When Marlow realizes the truth about Kurtz and acknowledges that he is actually insane, Marlow still does not stop identifying with him. Instead, he acts as Kurtz's champion, preserving his legacy and lying to his Intended. One reason Marlow might have done so is that he could not see another option. In Marlow's estimation, he has only two choices of nightmares; the nightmare of the money- grubbing imperialists who have no ideas to justify taking African land and lives, or the nightmare of the insane Kurtz, who has ideas of moral righteousness, but still uses those ideas to take African land and lives. Marlow may also feel that the Manager and the ivory company are largely to blame for Kurtz's ruthless behavior. Marlow, however, has no one to blame for his own behavior. In returning to Europe and lying in defense of Kurtz, Marlow joins in complicity with imperialism.
Part of the reason Marlow perpetuates the lie is his conception of the weakness of women. Recall earlier how he referred to his aunt's naiveté about the profit motive of the trading company. For Marlow, women cannot stand the truth of reality and it is for men to protect them from it by lying to them. The Intended all but asks for a lie. She encourages Marlow to tell her only of the good and noble aspects of Kurtz and his goals for his job in Africa. In Marlow's paternalism toward women, there is a subtle comparison to the European's paternalism toward the Africans.

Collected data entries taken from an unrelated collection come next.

Relaxed structures: Au(001) on Ta-ended Ta2N(10−11) (ε-Fe2N structure)

The metal film is strained to fit the substrate, and the learned potential PET-MAD placed it. DFT then relaxed the substrate's upper half and the film's two nearest planes, with the rest of the film rigid.

The substrate's slab alone (36 N and 72 Ta atoms), relaxed in r2SCAN+rVV10:
108
Lattice="9.1474 -4.9132 0 10.5718 9.8264 0 0 0 28.3905" pbc="T T F"
N 2.681 1.328 5.5
N 9.897 1.328 5.5
N 7.967 6.242 5.5
N 15.183 6.242 5.5
Ta 4.726 1.009 5.64
Ta 11.942 1.009 5.64
Ta 10.012 5.923 5.64
Ta 17.228 5.922 5.64
Ta 9.775 -3.684 5.957
N 6.356 -0.297 6.042
N 13.572 -0.297 6.042
Ta 7.845 1.229 5.957
Ta 15.062 1.229 5.957
N 11.641 4.616 6.042
N 18.858 4.616 6.042
Ta 13.131 6.143 5.957
Ta 4.801 -1.769 6.505
Ta 12.018 -1.769 6.505
Ta 10.087 3.144 6.505
Ta 17.303 3.144 6.505
N 9.882 -1.759 6.614
N 7.951 3.155 6.614
N 15.168 3.155 6.614
N 13.237 8.068 6.614
Ta 7.747 -1.654 6.89
Ta 5.817 3.26 6.89
Ta 13.033 3.26 6.89
Ta 11.103 8.173 6.89
Ta 2.764 0.173 7.452
Ta 9.98 0.173 7.452
Ta 8.05 5.086 7.452
Ta 15.266 5.086 7.452
Ta 5.882 0.456 8.083
Ta 13.099 0.456 8.083
Ta 11.168 5.369 8.083
Ta 18.385 5.369 8.083
Ta 10.093 -2.638 8.646
Ta 8.162 2.275 8.646
Ta 15.379 2.275 8.646
Ta 13.448 7.189 8.646
N 7.955 -2.501 8.883
N 6.024 2.412 8.883
N 13.241 2.412 8.883
N 11.31 7.325 8.883
Ta 5.829 -2.422 9.107
Ta 3.898 2.492 9.107
Ta 11.115 2.492 9.107
Ta 9.184 7.405 9.107
N 2.437 0.958 9.438
N 9.654 0.958 9.438
N 7.723 5.871 9.438
N 14.94 5.871 9.438
Ta 8.183 -0.565 9.728
Ta 6.252 4.348 9.728
Ta 13.469 4.348 9.728
Ta 11.538 9.261 9.728
N 6.045 -0.46 9.996
N 13.262 -0.46 9.996
N 11.331 4.453 9.996
N 18.548 4.453 9.996
Ta 3.897 -0.357 10.254
Ta 11.111 -0.357 10.254
Ta 9.178 4.553 10.257
Ta 16.397 4.554 10.256
Ta 8.179 -3.397 10.877
Ta 6.246 1.525 10.889
Ta 13.465 1.523 10.892
Ta 11.535 6.428 10.882
Ta 1.991 1.74 11.348
Ta 9.202 1.739 11.348
Ta 7.279 6.656 11.35
Ta 14.498 6.657 11.349
Ta 6.257 -1.32 11.915
Ta 4.32 3.594 11.917
Ta 11.536 3.582 11.918
Ta 9.614 8.495 11.917
N 4.113 -1.205 12.213
N 11.324 -1.211 12.204
N 9.387 3.697 12.205
N 16.611 3.703 12.213
Ta 9.183 -1.105 12.567
Ta 7.247 3.815 12.6
Ta 14.468 3.826 12.593
Ta 12.542 8.729 12.567
N 7.728 -2.661 12.851
N 5.791 2.259 12.906
N 13.011 2.263 12.908
N 11.086 7.169 12.86
Ta 4.29 0.796 13.044
Ta 16.806 5.699 13.049
Ta 11.525 0.777 13.066
Ta 9.608 5.681 13.072
N 2.199 0.837 13.415
N 9.419 0.828 13.404
N 7.508 5.765 13.41
N 14.723 5.774 13.421
Ta 9.282 -3.97 13.541
Ta 7.35 0.933 13.538
Ta 14.594 0.991 13.545
Ta 12.665 5.908 13.549
Ta 11.569 -2.136 14.041
Ta 9.642 2.759 14.035
Ta 16.916 2.783 14.046
Ta 4.416 -2.114 14.051
Ta 5.004 3.347 14.533
Ta 12.224 3.348 14.538
Ta 7.05 -1.673 14.555
Ta 10.387 8.158 14.558

The substrate's slab alone (36 N and 72 Ta atoms), relaxed in r2SCAN+rVV10:
108
Lattice="9.1474 -4.9132 0 10.5718 9.8264 0 0 0 28.3905" pbc="T T F"
N 2.681 1.328 5.5
N 9.897 1.328 5.5
N 7.967 6.242 5.5
N 15.183 6.242 5.5
Ta 4.726 1.009 5.64
Ta 11.942 1.009 5.64
Ta 10.012 5.923 5.64
Ta 17.228 5.922 5.64
Ta 9.775 -3.684 5.957
N 6.356 -0.297 6.042
N 13.572 -0.297 6.042
Ta 7.845 1.229 5.957
Ta 15.062 1.229 5.957
N 11.641 4.616 6.042
N 18.858 4.616 6.042
Ta 13.131 6.143 5.957
Ta 4.801 -1.769 6.505
Ta 12.018 -1.769 6.505
Ta 10.087 3.144 6.505
Ta 17.303 3.144 6.505
N 9.882 -1.759 6.614
N 7.951 3.155 6.614
N 15.168 3.155 6.614
N 13.237 8.068 6.614
Ta 7.747 -1.654 6.89
Ta 5.817 3.26 6.89
Ta 13.033 3.26 6.89
Ta 11.103 8.173 6.89
Ta 2.764 0.173 7.452
Ta 9.98 0.173 7.452
Ta 8.05 5.086 7.452
Ta 15.266 5.086 7.452
Ta 5.882 0.456 8.083
Ta 13.099 0.456 8.083
Ta 11.168 5.369 8.083
Ta 18.385 5.369 8.083
Ta 10.093 -2.638 8.646
Ta 8.162 2.275 8.646
Ta 15.379 2.275 8.646
Ta 13.448 7.189 8.646
N 7.955 -2.501 8.883
N 6.024 2.412 8.883
N 13.241 2.412 8.883
N 11.31 7.325 8.883
Ta 5.829 -2.422 9.107
Ta 3.898 2.492 9.107
Ta 11.115 2.492 9.107
Ta 9.184 7.405 9.107
N 2.437 0.958 9.438
N 9.654 0.958 9.438
N 7.723 5.871 9.438
N 14.94 5.871 9.438
Ta 8.183 -0.565 9.728
Ta 6.252 4.348 9.728
Ta 13.469 4.348 9.728
Ta 11.538 9.261 9.728
N 6.045 -0.46 9.996
N 13.262 -0.46 9.996
N 11.331 4.453 9.996
N 18.548 4.453 9.996
Ta 3.891 -0.361 10.254
Ta 11.108 -0.361 10.254
Ta 9.177 4.552 10.254
Ta 16.394 4.552 10.254
Ta 8.177 -3.394 10.885
Ta 6.246 1.519 10.885
Ta 13.463 1.519 10.885
Ta 11.532 6.433 10.885
Ta 1.992 1.74 11.349
Ta 9.208 1.74 11.349
Ta 7.278 6.653 11.349
Ta 14.494 6.653 11.349
Ta 6.255 -1.324 11.917
Ta 4.324 3.589 11.917
Ta 11.541 3.589 11.917
Ta 9.61 8.503 11.917
N 4.11 -1.211 12.209
N 11.326 -1.211 12.209
N 9.396 3.702 12.209
N 16.612 3.702 12.209
Ta 9.185 -1.097 12.582
Ta 7.254 3.816 12.582
Ta 14.471 3.816 12.582
Ta 12.54 8.729 12.582
N 7.729 -2.656 12.877
N 5.799 2.257 12.877
N 13.015 2.257 12.877
N 11.085 7.17 12.877
Ta 4.307 0.782 13.056
Ta 11.524 0.782 13.056
Ta 9.593 5.695 13.056
Ta 16.81 5.695 13.056
N 2.213 0.845 13.413
N 9.43 0.845 13.413
N 7.499 5.758 13.413
N 14.715 5.758 13.413
Ta 9.297 -3.95 13.545
Ta 7.367 0.963 13.545
Ta 14.583 0.963 13.545
Ta 12.652 5.877 13.545
Ta 4.388 -2.132 14.043
Ta 11.604 -2.132 14.043
Ta 9.674 2.781 14.043
Ta 16.89 2.781 14.043
Ta 7.001 -1.622 14.544
Ta 5.07 3.292 14.544
Ta 12.287 3.292 14.544
Ta 10.356 8.205 14.544

The strained film alone (68 Au atoms), relaxed in r2SCAN+rVV10:
68
Lattice="9.1474 -4.9132 0 10.5718 9.8264 0 0 0 28.3905" pbc="T T F"
Au 7.795 -3.273 16.746
Au 10.653 -2.984 16.746
Au 1.792 -0.961 16.746
Au 4.65 -0.672 16.746
Au 7.508 -0.383 16.746
Au 10.366 -0.094 16.746
Au 13.224 0.195 16.746
Au 4.363 2.218 16.746
Au 7.221 2.507 16.746
Au 10.079 2.796 16.746
Au 12.937 3.085 16.746
Au 15.795 3.374 16.746
Au 6.934 5.398 16.746
Au 9.792 5.687 16.746
Au 12.65 5.976 16.746
Au 15.508 6.264 16.746
Au 9.506 8.577 16.746
Au 9.369 -4.571 18.782
Au 6.225 -1.969 18.782
Au 9.083 -1.68 18.782
Au 11.941 -1.391 18.782
Au 3.08 0.632 18.782
Au 5.938 0.921 18.782
Au 8.796 1.21 18.782
Au 11.654 1.499 18.782
Au 14.512 1.788 18.782
Au 5.651 3.811 18.782
Au 8.509 4.1 18.782
Au 11.367 4.389 18.782
Au 14.225 4.678 18.782
Au 17.083 4.967 18.782
Au 8.222 6.99 18.782
Au 11.08 7.279 18.782
Au 13.938 7.568 18.782
Au 7.803 -3.263 20.844
Au 10.661 -2.974 20.844
Au 1.8 -0.951 20.844
Au 4.658 -0.662 20.844
Au 7.516 -0.373 20.844
Au 10.374 -0.084 20.844
Au 13.232 0.205 20.844
Au 4.371 2.228 20.844
Au 7.229 2.517 20.844
Au 10.087 2.806 20.844
Au 12.945 3.095 20.844
Au 15.803 3.384 20.844
Au 6.943 5.407 20.844
Au 9.801 5.696 20.844
Au 12.659 5.985 20.844
Au 15.516 6.274 20.844
Au 9.514 8.586 20.844
Au 9.375 -4.564 22.894
Au 6.23 -1.963 22.894
Au 9.088 -1.674 22.894
Au 11.946 -1.385 22.894
Au 3.086 0.638 22.894
Au 5.944 0.927 22.894
Au 8.802 1.216 22.894
Au 11.66 1.505 22.894
Au 14.518 1.794 22.894
Au 5.657 3.817 22.894
Au 8.515 4.106 22.894
Au 11.373 4.395 22.894
Au 14.231 4.684 22.894
Au 17.089 4.973 22.894
Au 8.228 6.996 22.894
Au 11.086 7.285 22.894
Au 13.944 7.574 22.894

The closing frame narrative, the last paragraph of the novel, includes the Director remarking on the tide, that the first ebb is lost. It is a comment on Marlow's story as well as the tide. Notice that Marlow gets no response to his tale from his listeners. With the exception of the frame narrator, the other three of Marlow's listeners on board the Nellie seem to be unmoved by Marlow's torturous tale. It is a comment on man's uncaring nature, on his unwillingness to react to man's inhumanity to his fellow man.